The film is called St. James Place and was directed by another artist quite familiar with the Academy Awards, Steven Spielberg. Irish American Amy Ryan and Irish actress (and Bono’s daughter) Eve Hewson also star in "St. James Place."

The hero of "St. James Place" was born on 139th Street in Manhattan 99 years ago this week, on February 29, 1916. His name was James Joseph Donovan, though he later used the middle name “Britt” to honor a family friend. According to family history (as recounted in the book "The Negotiator: the Life and Career of James Donovan" by Phillip J. Bigger), the Donovans originally hailed from Clonakilty, Co. Cork.

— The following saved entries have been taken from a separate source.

Computed values

## Mn-Pt compound Mn3Pt (space group #221), (111) surface, 6.2-Å-thick slab
r2SCAN results
density of electronic states g(E) within roughly 0.2 eV on either side of the Fermi level: 1.009 states/eV per atom
spin polarization ratio near the Fermi energy: -26.10 %
largest local magnetic moment (spin contribution): 3.659 μ_B

## La-In-Sn compound La6InSn2 (space group #189), (10-10) surface, 22.6-Å-thick slab
SG4 results
remark: doubtful: it includes the strain energy of another functional's geometry
surface formation energy: 0.9 J m-2

## CsAgBr3 (cesium silver bromide) (space group #139)
PBEsol results
formation energy per atom: -1.1 eV/atom

## wurtzite ZnSe (space group P63mc), Ge substituting for Se, 1 in 18
r2SCAN+D3(BJ)-ATM results
remark: doubtful
theoretical width of the largest electronic gap close to E_F: 0.754 eV
experiment: undoped ZnSe (wurtzite, P63mc): band gap 2.8 eV (0 K, direct)

## Ba2H3Br (space group #164), oxygen-for-hydrogen substitution (O(H)) (12-fold site), 3.7% O doping
HSE06 results
theoretical width of the largest electronic gap close to E_F: 2.877 eV
total spin magnetic moment of the cell: 1 μ_B
largest local magnetic moment (spin contribution): 0.082 μ_B

## CrVO4-type AlPO4, tin-for-phosphorus substitution (Sn(P)), 1/8 substitution
HSE06 results
ΔE_sub: 7.7 eV

## Hf2ZrC2N (space group #156), boron-for-carbon substitution (B(C)) (next to 6 Hf), 12.5% B doping
r2SCAN results
unit cell dimension a: 3.282 Å
cell length c: 8.041 Å
average distance from the dopant site to its 6 nearest neighbors: 2.325 Å
relative change in mean atomic volume: 0.920 %

## ordered Sr4Te1.5Se1.5 (space group #12)
SOGGA11 results
remark: doubtful: it includes the strain energy of another functional's geometry
formation energy per atom: -1.6 eV/atom

## Hf3C2Sn (space group P63/mmc), Al substituting for Sn, 1 in 6
SevenNet-l3i5 (machine-learned potential) results
ΔE_sub: 0.3 eV

## EuHg (space group Pm-3m), (110) surface, 5.4 Å film
PBEsol+SOC results
work function Φ: 3.0 eV

## Ti3Fe2Ru4Si3 (titanium iron ruthenium silicide) (space group #44)
r2SCAN results
transverse acoustic velocity v_T in polycrystalline form: 4.274 km s⁻¹
Debye temperature from elastic constants: 607.0 K

## Ni-Au compound NiAu, (001)-cut slab, ~14 Å thick, outermost Au replaced by Pd
HSE06 results
remark: doubtful
work function Φ: 4.7 eV

## SrSn2Se3 (strontium tin selenide) (space group #164)
PBEsol results
compression modulus: 52 GPa

## WMoS2Se2 (space group #10), nanosheet, 3L
MS1 results
remark: doubtful
electron affinity χ: 4.4 eV

## CaYPd6 (space group P4/mmm), neutral Pd vacancy (next to 2 Ca, 8 Pd and 2 Y), 32-atom cell, from the pure elements
PBEsol results
formation energy E_f: 1.3 eV

## V2GaC (vanadium gallium carbide) (space group #194), arsenic-for-gallium substitution (As(Ga)), 1/8 substitution
PBEsol results
ΔE_sub: 0.1 eV

## CsMg2Cd2As3 (cesium magnesium cadmium arsenide) (space group #47), indium-for-cadmium substitution (In(Cd)), 1/8 substitution
MACE-MPA-0 (machine-learned potential) results
ΔE_sub: 0.3 eV

## Mg3Sn5O8 (magnesium tin oxide) (space group #99), gallium-for-tin substitution (Ga(Sn)) (site 1 of 4), 1/10 substitution
r2SCAN results
total spin magnetic moment of the cell: 1 μ_B
largest local magnetic moment (spin contribution): 0.123 μ_B

## Sc-Pd-Ni compound Sc5PdNi4 (space group #123), (110) surface, 6.7-Å-thick slab
r2SCAN results
work function Φ: 3.7 eV

## ordered CdSe0.25S0.75 (space group #38)
r2SCAN results
formation energy referenced to the P42/mnm phases of CdSe and CdS: 4.475 meV/atom

## Ti4RhAg, (110) film, about 8 Å thick
PBEsol results
remark: doubtful: the cells may be in different spin or electronic states, so their differences needn't come from the stated change
work function Φ: 4.1 eV

## Ru-Rh-Ga compound RuRh2Ga3 (space group #123), (110) surface, 8.5-Å-thick slab
HSE06 results
remark: doubtful: it includes the strain energy of another functional's geometry
surface formation energy: 1.8 J m-2

## KInO2 (space group P63/mmc), (11-20) surface, 5.0 Å film
r2SCAN+D4 results
surface formation energy: 1.1 J m-2

## Zr-Pt-Ga compound Zr2Pt2Ga (space group #15), (100) surface, 8.8-Å-thick slab
HSEsol results
density of electronic states g(E) within roughly 0.2 eV on either side of the Fermi level: 0.456 states/eV per atom

## Ta-Pt compound TaPt (space group #51), iron-for-platinum substitution (Fe(Pt)), 1/16 substitution
HSEsol results
density of electronic states g(E) within roughly 0.4 eV on either side of the Fermi level: 0.582 states/eV per atom

## Ba2H3I (space group #164), (11-20) surface, 8.9-Å-thick slab
HSE06 results
theoretical min. direct gap: 3.503 eV

## SrIrO4 (strontium iridium oxide) (space group #15)
PBEsol results
density of electronic states g(E) within roughly 0.4 eV on either side of the Fermi level: 0.722 states/eV per atom

## K2Zn3O4 (potassium zinc oxide) (space group #15)
DD-PBE0 results
theoretical width of the largest electronic gap close to E_F: 4.178 eV
theoretical HOMO-LUMO gap: 4.178 eV

## AgGa3Al (space group P63mc), neutral Ga-on-Ag antisite, 40-atom cell
r2SCAN results
mean outward relaxation of the nearest neighbours around the defect: 0.011 Å
maximum change in position of a host atom: 0.037 Å

## ordered CuI0.75Cl0.25 (space group #215)
mBJ results
theoretical width of the largest electronic gap close to E_F: 1.976 eV
theoretical HOMO-LUMO gap: 1.976 eV

## Ta-Rh compound Ta5Rh (space group #65), (010) surface, 6.8-Å-thick slab
HSE06 results
work function Φ: 4.9 eV

## V12Al3Ge (vanadium aluminum germanide) (space group #47), neutral vanadium-site vacancy (v(V)) (site 3 of 5), simulation box of 32 atoms
HISS results
density of electronic states g(E) within roughly 0.4 eV on either side of the Fermi level: 0.760 states/eV per atom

According to the book, James “was reared in a conservative Catholic home where concepts of family, religion, educational attainment and patriotism were key essentials – and he lived up to all of them.”

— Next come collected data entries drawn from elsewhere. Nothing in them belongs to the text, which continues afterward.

Simulation summary

Task: estimate the LDA result for BaSrCaFeSe$_{6}$ in F$\bar{4}$3m.
Answer: calculated band gap E$_{g}$ 0.00 eV

Q: What does LDA+SOC give for ZrRuZn$_{2}$ in P4/mmm?
A: The calculated band gap E$_{g}$ is 0.00 eV.

Experiment gives unstrained GaAs0.5Sb0.5 (alloy, F-43m) a band gap of 0.81 eV.
Task: estimate the r2SCAN+D3(BJ) result for ordered GaAs$_{0.5}$Sb$_{0.5}$ in P3m1 (uniaxial strain ε = +2.4% along [11$\bar{2}$0]).
Answer: calculated band gap E$_{g}$ 0.00 eV

Task: estimate the optB88-vdW result for ordered Zr$_{1.5}$Hf$_{0.5}$Cu in P4/mmm.
Answer: calculated band gap E$_{g}$ 0.00 eV

Q: What does HSE give for NbMoSi$_{2}$ in P3m1?
A: The calculated band gap E$_{g}$ is 0.00 eV.

Task: estimate the LDA (VWN) result for YPt2In in Fm-3m (on the lattice of ScPt2In).
Answer: calculated band gap E$_{g}$ 0.00 eV

Q: What does HSE give for Nb2InB2 in Cmmm?
A: The calculated band gap E$_{g}$ is 0.00 eV.

When In0.6Al0.4P (alloy, P63mc) is measured, the band gap is 2.23 eV (nanostructure, 300 K, photoluminescence).
Q: What does sX-LDA give for ordered In$_{0.6}$Al$_{0.4}$P in Imm2?
A: The calculated band gap E$_{g}$ is 1.74 eV.

Q: What does HSE give for TiTaMoAl in Pmmm?
A: The calculated band gap E$_{g}$ is 0.00 eV.

Q: What does r²SCAN give for Lu$_{2}$In$_{2}$GaN$_{5}$ in R$\bar{3}$m?
A: The calculated band gap E$_{g}$ is 1.59 eV.

Q: What does r²SCAN give for ordered MgS$_{0.25}$Te$_{0.75}$ in P3m1?
A: The calculated band gap E$_{g}$ is 2.49 eV.

Q: What does AK13 give for FrAu$_{3}$SeS in Cm?
A: The calculated band gap E$_{g}$ is 3.01 eV.

Measurements on unstrained InSe (γ, R3m) find a band gap of 1.26 eV (single crystal, 300 K, direct).
Q: What does LDA give for gamma-InSe in R3m (+1.5% shear strain between [1-100] and [0001])?
A: The calculated band gap E$_{g}$ is 0.23 eV.

Q: What does r²SCAN give for GaAl$_{2}$P$_{3}$ in Imm2?
A: The calculated band gap E$_{g}$ is 1.91 eV.

Q: What does DSH give for Zn$_{2}$ScAl$_{3}$O$_{8}$ in R$\bar{3}$m?
A: The calculated band gap E$_{g}$ is 7.03 eV.

Task: estimate the r²SCAN result for Mg2ZnCd3Se3Te3 in Cm.
Answer: calculated band gap E$_{g}$ 1.18 eV

Task: estimate the LDA result for CrB4 in Immm (+1.6% biaxial strain in the (001) plane).
Answer: calculated band gap E$_{g}$ 0.00 eV

Task: estimate the HSE result for AuCu in C2/m.
Answer: calculated band gap E$_{g}$ 0.00 eV

Q: What does GGA-PBEsol give for Mg2SnGeAs4 in I-4?
A: The calculated band gap E$_{g}$ is 0.59 eV.

Task: estimate the HSE result for Sn$_{3}$NO$_{4}$F$_{3}$ in R3 (remark: doubtful: two programs disagree under PBEsol).
Answer: calculated band gap E$_{g}$ 3.02 eV

Task: estimate the HSE result for InAl3N4 in P3m1 (+2.4% biaxial strain in the (0001) plane, other dimensions held).
Answer: calculated band gap E$_{g}$ 2.59 eV

Measurements on unstrained LaNi2P2 (I4/mmm) find a band gap of 0 eV (a metal, no gap).
Task: estimate the PBEsol+DMFT result for LaNi$_{2}$P$_{2}$ in I4/mmm (+1% biaxial strain parallel to (001)).
Answer: calculated band gap E$_{g}$ 0.00 eV

Q: What does DD-RSH-CAM give for MgCdZn$_{2}$Te$_{4}$ in I$\bar{4}$2m?
A: The calculated band gap E$_{g}$ is 2.46 eV.

Q: What does GAM give for ordered Hf$_{0.75}$Zr$_{0.25}$O$_{2}$ in C2/m?
A: The calculated band gap E$_{g}$ is 3.66 eV.

Q: What does HSE give for L11 PtPd in R-3m?
A: The calculated band gap E$_{g}$ is 0.00 eV.

Q: What does HSEsol give for AlP$_{3}$ in R$\bar{3}$m?
A: The calculated band gap E$_{g}$ is 0.00 eV.

Task: estimate the HISS result for Hf$_{3}$InN in Pm$\bar{3}$m (lattice parameters set to Ti$_{3}$InN values).
Answer: calculated band gap E$_{g}$ 0.00 eV

Task: estimate the r²SCAN result for BaMgAl$_{2}$Si in Imm2.
Answer: calculated band gap E$_{g}$ 0.00 eV

As measured, Ga2O3 (R-3c) has a band gap of 5.1 eV (α, corundum).
Task: estimate the HSE result for alpha-Ga2O3 in R-3c.
Answer: calculated band gap E$_{g}$ 4.64 eV

Task: estimate the HISS result for SrSiAsP in I2$_{1}$2$_{1}$2$_{1}$.
Answer: calculated band gap E$_{g}$ 2.05 eV

Task: estimate the DD-PBE0 result for Ba$_{4}$PCl$_{5}$ in Immm.
Answer: calculated band gap E$_{g}$ 3.32 eV

Q: What does rev-vdW-DF2+U give for ZnCd$_{4}$SSe$_{4}$ in Imm2 (+3% [100]/[010] shear strain)?
A: The calculated band gap E$_{g}$ is 0.52 eV.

Donovan attended Fordham University and was already familiar with international law. He’d served as a lawyer at the Nuremberg trials, which sought to prosecute surviving Nazis after World War II, when he was thrust into the spotlight by the Kennedy family and the heightened tensions of the Cold War.

Donovan was (secretly) tabbed by the Kennedy administration to meet with Fidel Castro personally. Donovan was charged with negotiating the release of prisoners who were captured by Cuban authorities during the Bay of Pigs invasion, which American officials had supported in the hopes that it would lead to the overthrow of Castro’s communist regime.

"St. James Place," however, looks at a different conflict Donovan had to negotiate. One of the most infamous moments of the Cold War era began in May of 1960. A pilot by the name of Francis Gary Powers was flying missions over Soviet airspace when a missile was fired, forcing him to crash in hostile Soviet territory.

Powers was eventually taken prisoner, in what became a diplomatic showdown between the world’s two superpowers.

Donovan was charged with negotiating Powers’ release. Donovan was already intimately familiar with Cuba and had become America’s go-to guy when it came to negotiating prisoner releases.

A New York Times Magazine profile of the Cuban negotiations noted that Donovan "has been the sole direct channel between the United States and Cuba.”

A 2013 article in The Nation magazine added that while Donovan was basically a civilian "volunteer with no diplomatic status (it was not publicly known at the time that Donovan's missions were overseen by Attorney General Robert Kennedy and the CIA), he had negotiated the release and return to the United States of 1,163 members of the CIA-led exile brigade captured by Cuban forces at the Bay of Pigs in 1961. In addition, he had secured the departure of some 3,500 of their relatives after the 1962 missile crisis.”

Clearly, Hanks and Spielberg believe there is lot of cloak-and-dagger potential – and perhaps even an Academy Award or two – in the Irish American life of James Donovan, which was sadly cut short in 1970, when he suffered a heart attack and died at the age of 53.